The official strategy pursues three simultaneous objectives that explain the regulatory change:
- Fix foreign capital for long periods avoiding short-term speculative rotation that generates price volatility
- Boost large-scale developments requiring robust pre-sales before starting construction in urban expansion zones
- Compete directly with investment residencies from Portugal, Greece, or Malta that attracted billions in the last decade
The measure coincides with the announcement of real estate projects worth 320 billion dirhams for the 2025-2028 period, concentrated in areas such as Dubai South, Jebel Ali Village, or the expanded artificial islands. These developments need guaranteed pre-sales to start construction, and the Golden Visa functions as a direct incentive to close advance sales.
How this affects foreign investors seeking residency
Beyond the boom in numbers, the opening radically transforms the access equation for professionals and families seeking to establish themselves in the Emirates. Before, you needed to wait between 2 and 4 years for your property to be completed and registered to apply for the visa. Now the process starts from the moment you sign the certified purchase.
This acceleration especially benefits digital entrepreneurs, international consultants, and high-income families seeking favorable tax residency without waiting for property deliveries. You pay the initial 50% of a 4 million AED villa in Arabian Ranches 3, start the Golden Visa process, and move with residency permit before construction is completed.
The impact is noticeable in demand: off-plan projects with deliveries in 2027-2028 are selling 60% of units in the launch phase, when historically this figure was around 30%. Developers are adjusting payment plans to facilitate reaching the 50% threshold in the first 18 months of the project.

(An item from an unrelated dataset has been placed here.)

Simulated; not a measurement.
{"step": "AlHBr* → AlH* + Br*", "face": "Al₃Ti(110)", "about": "Part of a network of reactions for the thermal atomic layer deposition of Al3Ti on itself. The slab was cut from the crystal at rev-vdW-DF2's lattice (a = 3.833, c = 8.610 Å), and is 8.1 Å thick, with its lowest 57% of atoms held and Al outermost. In rev-vdW-DF2 it had the lowest surface energy of 23 endings of 9 low-index faces that aren't polar, each in its smallest cell, at chemical potentials midway between those of the film's equilibria with its two neighbouring solids. In rev-vdW-DF2's tests of this slab with Cl, CO and an adatom, a finer k-mesh than the energies' moved an energy of adsorption by up to 0.03 eV (1.9%), a wider cell (where the site was the same) by 0.007 eV (0.5%), and more held layers by 0.07 eV (4.5%), where the percentages are of those energies' mean size.", "method": "Plane-wave PAW DFT in our DFT code. rev-vdW-DF2 made the structures and vibrations, from starts that learned potentials proposed, and r²SCAN+rVV10, optB88-vdW and RPBE are single points on those structures. optB88-vdW is close kin to rev-vdW-DF2, so their agreement shows little, and RPBE has no dispersion, so it binds large fragments too weakly. A star marks what is adsorbed. Each fragment is alone in its cell on a clean face, where a film that grows is crowded and rough. Energies are electronic, with no zero-point energy unless they say so. The slab is Al66Ti18, with its lowest 48 atoms held, in a cell of 1.40 nm² by 25 Å, with a dipole correction. Its k-mesh is 2×2 shifted for structures and 3×3 shifted for energies, which are extrapolated from a Gaussian smearing of 0.2 eV. Each energy had a search for lower electronic states. rev-vdW-DF2's also tested for a magnet, and the other methods have spin only where it found one. Reactants and products are each at their lowest found, and apart, from runs that aren't among those timed here. Atoms count as bonded within 1.22 times the sum of their covalent radii plus 0.1 Å, and hollows of different stacking aren't told apart.", "search": "The learned potential PET-MAD began 18 scans and 40 guesses with the bonds half made, and refined the lowest, which it also tried at 24 other places. Another learned potential climbed from 32 copies of the lowest tops. DFT tried 2 of the lowest paths, and a lower one may exist. Moves between sites and conformers are taken to be faster than the step. One calculator jumped between all these structures, which is the likely cause of any warning on its trajectory's energy.", "known_errors": ["Against 15 barriers of small molecules on Ru, Rh, Ir and NiAl, derived from measurements (three are those of functionals that match molecular beams, one of them RPBE), the mean absolute error was 0.41 eV (46% of the mean size) in rev-vdW-DF2, 0.50 (55%) in r²SCAN+rVV10, 0.35 (39%) in optB88-vdW and 0.16 (18%) in RPBE. On average rev-vdW-DF2 put the 7 from the gas 0.56 eV (77%) too low, the 5 splittings on the surface 0.29 eV (31%) too low and the 3 recombinations 0.28 eV (22%) too high. In rev-vdW-DF2, 29 differences between them of over 0.2 eV (0.87 on average) were 58% off, and 86% had the right sign. So rev-vdW-DF2 missed our pass mark (0.2 eV and 25%, with differences under 50% off and 85% right in sign). RPBE met it. Trends between faces are barely tested. No measured case had a halogen, a precursor or a large ligand, or was on Mo or a silicide.", "In all 26 whole reactions that were checked against tabulated enthalpies (of metal halides, carbonyls and RuO₄), all four methods put the way from the gaseous precursor to the film too far uphill, by a mean 1.6 to 1.9 eV a molecule (47% to 57% of the mean size). Their spread doesn't show this error, and how it's shared among the steps is unknown.", "A random 162 steps were searched again on PET-MAD alone, about three times as hard and from another seed. In rev-vdW-DF2 its top was over 0.1 eV lower (about 14% of a typical barrier) in 24, and that much higher in 11. Only 10 of the lower ones were converged saddles that lead to the products, and those were at most 0.5 eV lower.", "As a test of the program alone, VASP made r²SCAN+rVV10 single points on the same structures for 83 steps of smaller fragments without spin. Its barriers differed from our DFT code's by a mean 0.003 eV (0.5% of their mean size), and by at most 0.01."], "outcome": "The top is a saddle that was converged on DFT's forces, with a negative curvature along its mode. DFT relaxations from its two sides gave the structures before and after it.", "top_above_the_reactants_eV": {"rev-vdW-DF2": 0.21, "r²SCAN+rVV10": 0.29, "optB88-vdW": 0.22, "RPBE": 0.29, "range": "0.08 eV, 32% of their mean size (0.08 eV without RPBE)"}, "reaction_energy_eV": {"rev-vdW-DF2": 0.23, "r²SCAN+rVV10": 0.29, "optB88-vdW": 0.24, "RPBE": 0.29, "range": "0.06 eV, 23% of their mean size (0.06 eV without RPBE)", "signs": "agree"}, "rates": {"about": "By transition-state theory, at kT/h over the highest in free energy of the top and the two sides, with no tunnelling, diffusion or count of equivalent paths. Where two fragments meet, a constant is per site, and is to be multiplied by both coverages. The adsorbate's atoms vibrate harmonically on a rigid slab, with imaginary modes and those under 50 cm⁻¹ raised to that, which understates the entropy of what is loosely bound.", "°C": [200, 300, 400], "forward": {"rev-vdW-DF2_zero_point_change_to_the_top_eV": -0.03, "rev-vdW-DF2_prefactor_over_the_top_at_300_°C_per_s": "5.0e+12", "log10_rate_constant_per_s": {"rev-vdW-DF2": [10.7, 11.1, 11.4], "r²SCAN+rVV10": [9.9, 10.4, 10.8], "optB88-vdW": [10.6, 11.1, 11.3], "RPBE": [9.9, 10.4, 10.8], "range": [0.8, 0.7, 0.6], "range_without_RPBE": [0.8, 0.7, 0.6]}}, "backward": {"rev-vdW-DF2_zero_point_change_to_the_top_eV": 0.0, "rev-vdW-DF2_prefactor_over_the_top_at_300_°C_per_s": "1.5e+12", "log10_rate_constant_per_s": {"rev-vdW-DF2": [12.4, 12.4, 12.4], "r²SCAN+rVV10": [12.2, 12.2, 12.2], "optB88-vdW": [12.4, 12.4, 12.3], "RPBE": [12.1, 12.1, 12.1], "range": [0.3, 0.3, 0.3], "range_without_RPBE": [0.2, 0.2, 0.2]}}}, "in_rev-vdW-DF2": {"apart": {"AlHBr*": "Al to 4 Al and 1 Ti; H to 1 Al", "AlH*": "Al to 4 Al and 1 Ti", "Br*": "Br to 2 Al"}, "along_the_path": {"before": {"eV_against_the_top_on_the_structures_mesh": -0.17, "parting_Al1–Br2_Å": 2.54, "bonded": "Al to 4 Al and 1 Ti; Br to 1 Al"}, "top": {"eV_against_the_top_on_the_structures_mesh": 0.0, "parting_Al1–Br2_Å": 3.17, "bonded": "Al to 4 Al and 1 Ti; Br to 2 Al"}, "after": {"eV_against_the_top_on_the_structures_mesh": -0.02, "parting_Al1–Br2_Å": 3.67, "bonded": "Al to 4 Al and 1 Ti; Br to 2 Al"}}, "at_the_top": {"bonds_to_the_slab_Å": {"Al1–Ti(s)": [2.59], "Al1–Al(s)": [2.9, 2.9, 2.9, 2.92], "Br2–Al(s)": [2.5, 2.92]}, "own_bonds_Å": {"Al1–H3": 1.59}, "bader_charge_e": -0.81, "bader_charges_e": {"Al1": 0.65, "Br2": -0.77, "H3": -0.69}, "work_function_eV": {"clean": 4.3, "with_it": 4.58}, "d_band_centre_of_the_bonded_atoms_when_clean_eV": 1.23, "largest_move_of_a_slab_atom_Å": 0.08, "wavenumbers_cm-1": "44i 36 84 137 163 256 365 444 1846", "structure_Å": "Al1 0.00 0.00 1.30; Br2 2.36 -1.85 2.32; H3 -0.36 0.11 2.85; Ti(s) 0.03 -0.01 -1.29; Al(s) 1.42 2.17 0.00; Al(s) -1.37 -2.19 -0.02; Al(s) -1.37 2.20 -0.04; Al(s) 1.41 -2.20 0.04; Al(s) 4.13 -2.14 0.02"}}, "run_times": ["a search for a fragment's poses with the learned potential PET-MAD (87 atoms): 153 s on 16 vCPUs (AMD EPYC).", "a search for a step's saddles with the learned potential PET-MAD (87 atoms): 583 s on 16 vCPUs (Intel Xeon).", "rev-vdW-DF2 search for a saddle and its ends in our DFT code, with the learned potential PET-MAD choosing the steps (87 atoms): 388 s on 16 vCPUs (AMD EPYC).", "rev-vdW-DF2 relaxation of a slab in our DFT code (84 atoms): 22 s on 16 vCPUs (AMD EPYC).", "rev-vdW-DF2 single point on a slab in our DFT code, with a search for lower electronic states, 3 runs (84 to 87 atoms): 16 to 400 s each on 16 vCPUs (AMD EPYC, Intel Xeon).", "r²SCAN+rVV10 single point on a slab in our DFT code, with a search for lower electronic states, 2 runs (84 to 87 atoms): 87 to 266 s each on 16 vCPUs (AMD EPYC, Intel Xeon).", "optB88-vdW single point on a slab in our DFT code, with a search for lower electronic states, 2 runs (84 to 87 atoms): 23 to 118 s each on 16 vCPUs (AMD EPYC, Intel Xeon).", "RPBE single point on a slab in our DFT code, with a search for lower electronic states, 2 runs (84 to 87 atoms): 18 to 21 s each on 16 vCPUs (AMD EPYC).", "searches for saddles and their ends with a learned potential, and not DFT (87 atoms): 24 s on one shared H100.", "rev-vdW-DF2 force constants of an adsorbate by finite differences in our DFT code (87 atoms): 890 s on 16 vCPUs (Intel Xeon)."]}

What it means to meet technical requirements before the DLD
The problem arises when investors assume that any off-plan contract automatically qualifies them. The Dubai Land Department requires official certification from the developer, contract registration in its MOL system, and bank proof of transfers totaling 2 million AED or the declared 50%. Without these three verified documents, the application is rejected.

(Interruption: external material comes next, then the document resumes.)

a doubt.", "r²SCAN+rVV10": 0.48, "CCSD(T) on a cluster": 0.52, "HSE06-D3(BJ)": 0.41, "rev-vdW-DF2": 0.48, "RPBE": 0.48, "ωB97M-V": 0.48}, {"member": "HF", "note": "It's to the lowest product found. The path's own is -0.02 eV in r²SCAN+rVV10.", "r²SCAN+rVV10": -0.12, "HSE06-D3(BJ)": -0.07, "rev-vdW-DF2": -0.07, "RPBE": -0.2, "ωB97M-V": -0.09}, {"member": "HI", "note": "Its own record lists a doubt.", "r²SCAN+rVV10": 0.74, "CCSD(T) on a cluster": 0.78, "HSE06-D3(BJ)": 0.56, "rev-vdW-DF2": 0.72, "RPBE": 0.8, "ωB97M-V": 0.73}, {"member": "SF₄", "note": "It's to the lowest product found. The path's own is -0.29 eV in r²SCAN+rVV10.", "r²SCAN+rVV10": -0.39, "HSE06-D3(BJ)": -0.38, "rev-vdW-DF2": -0.36, "RPBE": -0.46, "ωB97M-V": -0.36}], "agreement": {"margin": 0.03, "all methods but CCSD(T) on a cluster and RPBE": {"on_each_member's_sign": {"agree": 7, "disagree": 0}, "on_each_pair's_order": {"agree": 20, "disagree": 0, "too_close_to_tell": 1}}, "all methods": {"on_each_member's_sign": {"agree": 7, "disagree": 0}, "on_each_pair's_order": {"agree": 20, "disagree": 0, "too_close_to_tell": 1}}, "HSE06-D3(BJ) against r²SCAN+rVV10": {"on_each_member's_sign": {"agree": 7, "disagree": 0}, "on_each_pair's_order": {"agree": 20, "disagree": 0, "too_close_to_tell": 1}, "mean_difference": -0.0471, "mean_absolute_difference_as_percent_of_the_mean_size": 15.9, "mean_absolute_difference_in_changes_between_members_as_percent_of_their_mean_size": 16.2}, "rev-vdW-DF2 against r²SCAN+rVV10": {"on_each_member's_sign": {"agree": 7, "disagree": 0}, "on_each_pair's_order": {"agree": 21, "disagree": 0}, "mean_difference": 0.0229, "mean_absolute_difference_as_percent_of_the_mean_size": 6.5, "mean_absolute_difference_in_changes_between_members_as_percent_of_their_mean_size": 6.0}, "ωB97M-V against r²SCAN+rVV10": {"on_each_member's_sign": {"agree": 7, "disagree": 0}, "on_each_pair's_order": {"agree": 21, "disagree": 0}, "mean_difference": 0.00714, "mean_absolute_difference_as_percent_of_the_mean_size": 3.6, "mean_absolute_difference_in_changes_between_members_as_percent_of_their_mean_size": 3.9}, "RPBE against r²SCAN+rVV10": {"on_each_member's_sign": {"agree": 7, "disagree": 0}, "on_each_pair's_order": {"agree": 21, "disagree": 0}, "mean_difference": -0.0214, "mean_absolute_difference_as_percent_of_the_mean_size": 10.7, "mean_absolute_difference_in_changes_between_members_as_percent_of_their_mean_size": 10.7}, "CCSD(T) on a cluster against r²SCAN+rVV10": {"on_each_member's_sign": {"agree": 4, "disagree": 0}, "on_each_pair's_order": {"agree": 6, "disagree": 0}, "mean_difference": 0.025, "mean_absolute_difference_as_percent_of_the_mean_size": 5.3, "mean_absolute_difference_in_changes_between_members_as_percent_of_their_mean_size": 4.2}}}]}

The most frequent rejection cases involve contracts signed with developers not licensed by RERA, split payments that don’t reach the minimum threshold at the time of application, or properties in free zone areas that have different legal treatment. The secondary off-plan market also generates confusion: if you buy a resale off-plan unit, the amount that counts is what you pay to the original seller, not the developer’s initial price.
The fine print establishes that the property must remain in your name for at least 3 years to maintain the Golden Visa. If you sell before, the visa is automatically canceled unless you reinvest in another property that meets the same requirements within 6 months following the sale.
What will happen to prices and demand in the next two years
This opening puts upward pressure on prices of off-plan properties in the 2 to 3 million AED range, which now concentrate dual interest: real estate investment plus migratory asset. Analysts project increases of 8% to 12% annually in this segment until 2027, above the general market average growing at 6%.
Developers are adjusting commercial strategies by launching more units at that specific threshold: villas of 2.2 million, premium apartments of 2.5 million, and townhouses of 2.8 million dominate new launches. Competition between projects shifts to who offers better payment facilities to reach the required 50% without compromising buyer liquidity.
The big unknown is whether Dubai will maintain this opening when the supply of ready properties exceeds demand in 2028-2029. Portugal and Spain’s governments toughened golden visas after market saturation. For now, the emirate accelerates while the window of opportunity remains open and foreign capital flows without restrictions toward its urban megaprojects.